Maybe the most popular example of tabulation is the so called "memoization" technique used in imperative or functional programming, for instance to compute the function Fibonacci.
Computation Sharing provided by tabulating is even more
interesting when dealing with highly non-deterministic computations
where similar subcomputations may be found in the different
alternative. However, techniques to use are also more difficult in
this context, principally because the result of a computation is
usually the least fix point of some operator. For instance, in Logic
Programming, to compute the answers to some (sub)query
q(X)
where q
is a recursive predicate, one
has to propagate the already computed answers until reaching the
fix-point.
Areas of Application
Tabulation techniques may be used to avoid a good deal of infinite looping in Logic Programming. They also provide a good support to implement extended negation, in particular for stratified programs.
They also have been used in Deductive Data Bases, here again for termination and completeness. In the context of Deductive Data Bases, they are generally related to program transformation techniques called Magic Set.
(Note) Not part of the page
DFT results

monoclinic HfO2 (P21/c), interstitial Ru, charge +2, spin 1, about Ci symmetry, nucleus: Hf with 7 O at 2.04 to 2.21 Å, 2.97 Å from the atom with the most spin, mean of 2 alike | HSE06 (remark: hardly checked against measurements for such a metal; the ground state is unsure; the isotropic part lacks core polarization) | smallest-magnitude principal value of the ¹⁷⁷Hf hyperfine tensor 2.75 MHz | intermediate-magnitude principal value of the ¹⁷⁷Hf hyperfine tensor 3.08 MHz | ¹⁷⁷Hf A-tensor eigenvalue of largest magnitude 3.40 MHz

Abstract Interpretation is also a domain where tabulation is useful to compute complete least-fix point of some abstract computation for a program. Moreover, termination is important because Abstract Interpretation is ideally a phase in a compiling process (and compilers don't loop). Computation sharing induced by tabulation is also increased when computing a fix-point over an abstract domain, because this domain is much smaller than the original concrete one.
In computational linguistics, tabulation is needed to face the
inherent ambiguity of language. A simple example of propositional
attachment in sentences may lead to a combinatorial time explosion
without some kind of tabulation (generally ensured by using a
chart parser). Algorithm CKY is maybe the most basic form of
tabular algorithm in parsing where the algorithm fills in a bottom-up
way a 2 dimensional table, indexed by string position and constituent
length. More sophisticated are Earley algorithm and chart parser,
where are tabulated labeled edges between string positions. A tutorial
(in French) presented at TALN99 tries to retrace the history of
tabulation in NLP and to outline the current state of art.
Push-Down Automata
Push-Down Automata [PDA] are well-known devices used in Formal Language Theory to characterize for instance Context-Free Languages. Their main component is a stack, i.e. a last-in first-out data structure. PDAs are actually well-adapted to express the notion of procedure calls and recursion, where one has to suspend temporally the current computation to process a sub-computation.
There are many interesting extensions of the traditional PDAs working on stack of symbols. In particular, I've been using and refining the notion of Logic Push-Down Automata [LPDA] working on stack of first-order terms and have introduced the notion of Subsumption-Oriented PDAs over ordered abstract domain of stacks.
More exotic variations of PDAs such as 2-stack automata [2SA] or Embedded Push-Down Automata [EPDA] are also interesting to deal with Tree Adjoining Grammars and Linear Indexed Grammars.
In my opinion, PDAs (and more generally automata) are very useful to
cleanly model the operational semantic to be associated with a
declarative grammar or logic program.
Dynamic Programming
Dynamic Programming could actually be seen as a synonym for tabulation. This is a principle to design algorithms where one tries to break computation into sub-computations that may be used several times in different contexts. These sub-computations are tabulated in order to save re-computation.
Actually, Dynamic Programming is mostly used to solve optimization problems where sub-computations corresponds to local optimums that may be joined to compute a global one. A good example is the Knapsack problem.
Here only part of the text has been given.